Thursday, November 20, 2008
Back in this post I shared how difficult it is for me to plan for and purposefully do things to take care of myself. Recently I've struck on a fabulous solution to the problem. It's probably not a completely perfect plan but boy am I loving it.
It happened by accident. Superman often takes a morning and holes up in a Panera Bread or Starbucks to work on his reports on one of his days off. One day I was complaining to him that it's really tough to sit down and pay bills or do our budget without being interrupted. It's one of those jobs that takes four times as long each time I get interrupted (especially if a little person disrupts the stacks of receipts!) I've gotten used to being interrupted during almost anything else and it no longer bothers me... just this one activity. Sometimes naptime just isn't long enough or other things take priority. Superman mentioned how great it is to get away and do his reports in a distraction-free environment and recommended I do the same to pay the bills. I didn't waste any time accepting his offer and the next morning he and K spent some daddy/daughter time together while I sat at Panera and grinned contentedly (and did bills.)
This is the second week I've sat at this little table by the window and I hope it becomes a LONG-standing tradition. I do use the time to get our finances up to date but I also use it for much-needed me time. I've always needed time alone to process and recharge and "introspect." Being able to do this provides just that.
Especially now that I'm not working outside the home I'm unable to completely decompress and turn "off" when I'm at home. There's always something to do, always K to tend to, always something on my mind, always things shouting at me to start or finish or ignore in favor of doing something else more pressing. But here at Panera I not only have free Wi-Fi but I also don't care about the state of the carpet or tables or bathroom and I'm certainly not responsible for preventing anyone else in the building from decorating the walls with a pen.

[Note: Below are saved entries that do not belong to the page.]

Calculated properties

| crystal | theory | remark | result |
|---|---|---|---|
| Hf<sub>2</sub>Ge (112) deposited on BeSe (110) | r2SCAN+rVV10 with HSE06 band edges | this method failed a lab check: a barrier's change between two metals on one substrate | Schottky barrier height for electrons 1.84 eV; Schottky barrier height for holes 1.49 eV |
| SrPd<sub>2</sub> (111) deposited on Ag<sub>2</sub>BaS<sub>2</sub> (0001) | r2SCAN+rVV10 with HSE06 band edges | this method failed a lab check: a barrier's change between two metals on one substrate | Schottky barrier height for electrons 0.26 eV; Schottky barrier height for holes 1.72 eV |
| Er<sub>5</sub>Si<sub>3</sub> deposited on Si (001), with Pd segregated at the interface | r2SCAN with HSE06 band edges | this method failed its lab check; 4f levels left out | Schottky barrier height for electrons 0.29 eV; Schottky barrier height for holes 0.83 eV |
| ScGe<sub>2</sub> (021) deposited on MgI<sub>2</sub> (01-11) | r2SCAN+rVV10 with HSE06 band edges | this method failed a lab check: a barrier's change between two metals on one substrate | Schottky barrier height for electrons 2.34 eV; Schottky barrier height for holes 1.80 eV |
| Ti3Pt on diamond(001) | r2SCAN with HSE06 band edges | this method failed its lab check | Schottky barrier height for electrons 3.34 eV; Schottky barrier height for holes 1.96 eV |
| Cr<sub>2</sub>AlC (10-10) deposited on cubic GaN (110) | r2SCAN+rVV10 with HSE06 band edges | this method failed a lab check: a barrier's change between two metals on one substrate | Schottky barrier height for electrons 0.69 eV; Schottky barrier height for holes 2.32 eV |
| PdCu deposited on SiGe (001) | r2SCAN with HSE06 band edges | this method failed its lab check | Schottky barrier height for electrons 0.70 eV; Schottky barrier height for holes 0.33 eV |
| a-Ta<sub>0.8</sub>B<sub>0.2</sub>O<sub>2.3</sub> in contact with GaN | r2SCAN with hybrid band edges | a learned potential made the glass; this method failed a lab check: barrier for electrons | conduction band offset (barrier for electrons) 1.483 eV |
| Pt(001) on Sr-ended SrZrO3(101) (orthorhombic perovskite structure) | r2SCAN+rVV10 with HSE06 band edges | - | Schottky barrier height for electrons 2.33 eV |
| Mn<sub>3</sub>Ga (001) deposited on InGaP<sub>2</sub> (100) [zincblende (110)] | r2SCAN+rVV10 with HSE06 band edges | this method failed a lab check: a barrier's change between two metals on one substrate | Schottky barrier height for electrons 0.75 eV; Schottky barrier height for holes 1.03 eV |
| Zr<sub>2</sub>Se (010) deposited on hexagonal MoTe<sub>2</sub> (0001) | r2SCAN+rVV10 with HSE06 band edges | this method failed a lab check: a barrier's change between two metals on one substrate | Schottky barrier height for electrons 0.29 eV; Schottky barrier height for holes 0.91 eV |
| P-3m1 Ti2O(10-10) on P42/mnm NiF2(100) | r2SCAN+rVV10 with HSE06 band edges | this method failed a lab check: a barrier's change between two metals on one substrate | Schottky barrier height for electrons 2.66 eV; Schottky barrier height for holes 3.33 eV |
| ZrSi (001) deposited on Lu<sub>2</sub>Sn<sub>2</sub>O<sub>7</sub> (110) | r2SCAN+rVV10 with HSE06 band edges | this method failed a lab check: a barrier's change between two metals on one substrate | Schottky barrier height for electrons 0.24 eV; Schottky barrier height for holes 4.22 eV |
| Ag3Sn on GaAs(110) | r2SCAN with HSE06 band edges | this method failed its lab check | Schottky barrier height for electrons 0.80 eV; Schottky barrier height for holes 0.42 eV |
| Pt (001) on Hf-ended SrHfO<sub>3</sub> (010) | r2SCAN+rVV10 with HSE06 band edges | - | Schottky barrier height for electrons 3.24 eV |
| ScAl<sub>3</sub> deposited on InGaP<sub>2</sub> (001) | r2SCAN with HSE06 band edges | this method failed its lab check | Schottky barrier height for electrons 0.73 eV; Schottky barrier height for holes 1.01 eV |
| a-Sr<sub>2</sub>Y<sub>2</sub>O<sub>5</sub> in contact with 4H-SiC | r2SCAN with hybrid band edges | a learned potential made the glass; this method failed a lab check: barrier for electrons | conduction band offset (barrier for electrons) -0.143 eV |
| Ta<sub>3</sub>B<sub>4</sub> deposited on BAs (110) | r2SCAN with HSE06 band edges | this method failed its lab check | Schottky barrier height for electrons 1.36 eV; Schottky barrier height for holes 0.40 eV |
| LaCu2 on 6H-SiC(0001) | r2SCAN with HSE06 band edges | this method failed its lab check | Schottky barrier height for electrons 1.11 eV; Schottky barrier height for holes 1.80 eV |
| In (101) deposited on SrCaSn (001) | r2SCAN+rVV10 with HSE06 band edges | this method failed a lab check: a barrier's change between two metals on one substrate | Schottky barrier height for electrons 0.48 eV; Schottky barrier height for holes 0.14 eV |
| YMg (100) deposited on CaMoO<sub>4</sub> (001) | r2SCAN+rVV10 with HSE06 band edges | this method failed a lab check: a barrier's change between two metals on one substrate | Schottky barrier height for electrons 0.31 eV; Schottky barrier height for holes 4.50 eV |
| PtSi deposited on AlGaSb<sub>2</sub> (001) | r2SCAN with HSE06 band edges | this method failed a lab check: a barrier's change between two contacts on one III–V crystal; this method failed a lab check: a barrier's change between two nitrides or other such compounds on Si or Ge | Schottky barrier height for electrons 0.50 eV; Schottky barrier height for holes 0.35 eV |
| Ni<sub>3</sub>Ge (111) deposited on Sr<sub>3</sub>V<sub>2</sub>O<sub>8</sub> (0001) | r2SCAN+rVV10 with HSE06 band edges | this method failed a lab check: a barrier's change between two metals on one substrate | Schottky barrier height for electrons 2.31 eV; Schottky barrier height for holes 2.92 eV |
| NiB (111) deposited on cubic ZnS (110) | r2SCAN+rVV10 with HSE06 band edges | this method failed a lab check: a barrier's change between two metals on one substrate | Schottky barrier height for electrons 1.45 eV; Schottky barrier height for holes 1.96 eV |
| Ta<sub>2</sub>B (101) deposited on CsHgF<sub>3</sub> (100) | r2SCAN+rVV10 with HSE06 band edges | this method failed a lab check: a barrier's change between two metals on one substrate | Schottky barrier height for electrons -0.26 eV; Schottky barrier height for holes 2.59 eV |
| MnGa (001) deposited on ThOS (001) | r2SCAN+rVV10 with HSE06 band edges | this method failed a lab check: a barrier's change between two metals on one substrate | Schottky barrier height for electrons -0.30 eV; Schottky barrier height for holes 2.14 eV |
| Sr<sub>5</sub>Si<sub>3</sub> deposited on Si (110), with In segregated at the interface | r2SCAN with HSE06 band edges | this method failed its lab check | Schottky barrier height for electrons 0.72 eV; Schottky barrier height for holes 0.40 eV |
| PaN (110) deposited on cubic CdS (110) | r2SCAN+rVV10 with HSE06 band edges | this method failed a lab check: a barrier's change between two metals on one substrate | Schottky barrier height for electrons 0.01 eV; Schottky barrier height for holes 2.10 eV |
| Zr<sub>2</sub>Si deposited on Si (110), with Hf segregated at the interface | r2SCAN with HSE06 band edges | this method failed its lab check | Schottky barrier height for electrons 0.28 eV; Schottky barrier height for holes 0.84 eV |
| Fd-3m ScNi2(110) on Fd-3m Si(110) | r2SCAN+rVV10 with HSE06 band edges | this method failed a lab check: a barrier's change between two metals on one substrate | Schottky barrier height for electrons 0.60 eV; Schottky barrier height for holes 0.51 eV |
| Ti<sub>3</sub>SiC<sub>2</sub> deposited on c-BN (001) | r2SCAN with HSE06 band edges | this method failed its lab check | Schottky barrier height for electrons 2.02 eV; Schottky barrier height for holes 3.76 eV |
| P63/mmc Ru(10-10) on I41/a SrMoO4(101) | r2SCAN+rVV10 with HSE06 band edges | this method failed a lab check: a barrier's change between two metals on one substrate | Schottky barrier height for electrons 1.02 eV; Schottky barrier height for holes 4.16 eV |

Last week I came home a new person. I felt refreshed and renewed and threw myself into the old, boring, usual tasks with *gasp* uncharacteristic cheerfulness! The horizon looked bright. I was charged up and ready to serve my family without fighting the resentment that comes more often than I care to admit.
Who knew it would be something so simple? I didn't. I spent a long time thinking that if only Superman would do or say things differently or help me more then I wouldn't feel so rotten and miserable. I've spent most of my life forcing myself into certain molds that I thought were acceptable or logical with little attention to how I am actually put together. I'm bad at paying attention to myself and very good at overriding or discounting my feelings or responses to things in order to do things I deem more "sensible." I hope this is the first of many discoveries about myself and how I function. It's freeing!
My cafe mocha is almost done so I need to get started on those bills. Tra-la! (To quote my beloved grandmother.)